Yes and no
with this stuff we get into the murky areas of slander & libel. I cannot go fire up a website and proclaim to the world that someone I don't like is a Neo-Nazi or a child-molester.
But it gets trickier with public figures, or if the speech is considered parody, etc.
In the case of Ayaan Hirsi Ali, she is a semi-public figure, but not a politician or political leader, and the SPLC's designation of her as an "Anti-Muslim Extremist" was both wrong, and based on vague and capricious criteria (there is no science behind any of it--it is just a hit piece). The piece was not a parody. She could have sued.
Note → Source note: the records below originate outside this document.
Properties predicted by machine learning (not calculations)

C13H19ClO4 (Cm) by ML-r²SCAN => r2SCAN electronic dielectric constant 2.50
amorphous 77ZrO2–14HfO2–9SiO2 (mol%) by ML-r2SCAN with HSE06's shift (remark: a learned potential made the glass; this method failed a lab check) => predicted Tauc bandgap Eg 5.18 eV
Sc3RuB4 (C2/m, #12) by ML-r²SCAN => shear modulus 131 GPa
amorphous Fe80B16Hf4 by ML-r²SCAN (remark: a learned potential made the glass) => ΔE_form 0.04 eV per atom
GaGeRuO6 (P42nm, #102) by ML-r²SCAN => predicted E_gap 0.67 eV
amorphous 23.5Y2O3–42SiO2–34.6ZrO2 (mol%) by ML-r2SCAN+rVV10 (remark: a learned potential made the glass) => density 4.39 g/cc
La9Zn25Pt9Au3 (Pm, #6) by ML-r²SCAN => shear modulus 27.9 GPa
L12 CuAu3 by ML-PBEsol + SOC => electron-phonon resistivity at 300 K 5.3 uOhm cm
TiGa8 (I4/mmm, #139) by ML-r²SCAN (remark: without LO-TO splitting) => highest optical phonon frequency at Γ 235 cm-1
Ti12Mn18Si9As3Au14 (P-43m, #215) by ML-r²SCAN => predicted E_gap 0.00 eV
SrGe0.25Sn0.75O3/NaTaO3 interface on a (001) GdScO3 substrate by an ML model of a dielectric-dependent hybrid + SOC (remark: this method failed a lab check) => hole barrier from SrSn0.75Ge0.25O3 into NaTaO3 -0.22 eV
ordered SnTe0.5Se0.5 (P-1, #2) by ML-r2SCAN+rVV10 => average LTC at 300 K excluding isotope scattering, from r2SCAN Boltzmann transport calculations 1.11 W/(m K)
HfTe2–PtSe2 monolayer interface by ML-r2SCAN+rVV10 with HSE06 band edges (remark: this method failed a lab check) => Schottky barrier to the conduction band 0.80 eV
H solute in Pt at 600 K by ML-r²SCAN => free energy of solute segregation to grain boundaries -0.14 eV
Cu3In2GaSe6 (C2, #5), Pt substituting for Cu (Pt_Cu) by an ML model of the study of a defect (r2SCAN, against HSE06's band edges) (remark: further charges may be stable) => formation energy of the defect with the Fermi level at mid-gap, under growth conditions that favour it 1.71 eV
Rb2Fe2GeTeO9 (P21/m, #11) by ML-HSE06 => formation enthalpy -1.57 eV per atom
NiPtS2Cl2 (P2/m) by ML-r2SCAN+rVV10 => CBM effective mass 0.94 m₀
BiInO3 (Pcca, #54), neutral O vacancy defect (Vac_O), O-rich by ML-r²SCAN => formation enthalpy 3.52 eV
Ag(110)/AlSb(110) stack by ML-r2SCAN+rVV10 with HSE06 band edges (remark: this method failed a lab check) => Schottky barrier to the conduction band 1.06 eV
ZnSe/GaAs0.9375P0.0625 on Al0.75Ga0.25Sb(110) by ML-HSE06 + SOC (remark: this method failed a lab check) => hole barrier from ZnSe into GaAs0.9375P0.0625 -0.85 eV
SnS2 (Fdd2, #43), N substituting for S (N_S), at the defect's most favorable μ limit by ML-r2SCAN+rVV10 with HSE06 band edges (remark: further charges may be stable) => defect formation energy at mid-gap 3.06 eV
Ti(0001) coating on Y2SiO5(001) (X2 oxyorthosilicate type) by ML-r2SCAN+rVV10 with HSE06 band edges => Schottky barrier to the conduction band 2.07 eV
FeScTaO5 (Cc, #9) by ML-r2SCAN+U => shear modulus 62 GPa
C12H12BiBr3Cl2 (P-1) by ML-r2SCAN+rVV10 => formation enthalpy -0.20 eV per atom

Nawaz DID sue the SPLC and won 3.3 million
The Southern Poverty Law Center (SPLC) has been hit with a big payout after losing in a defamation lawsuit to Quilliam International and Maajid Nawaz, the founder of the organization. Nawaz objected to being mentioned in SPLC's "Field Guide to Anti-Muslim Extremists" and sued for defamation.
lawandcrime.com
And just like the Devil mixes lies with the truth, the SPLC's critique of the FRC is partly accurate, and partly false. They claim that the statement from the FRC that “The reality is, homosexuals have entered the Scouts in the past for predatory purposes," is an attack on all LGBT people, when it is simply a factual claim: the scouts have had legal problems in the past due to child molesters.
The SPLC lives in that cesspool level of the Internet, and operates a grift by scaring Americans into giving them money in order to root out "extremists" --it is a hyper-partisan propaganda outlet.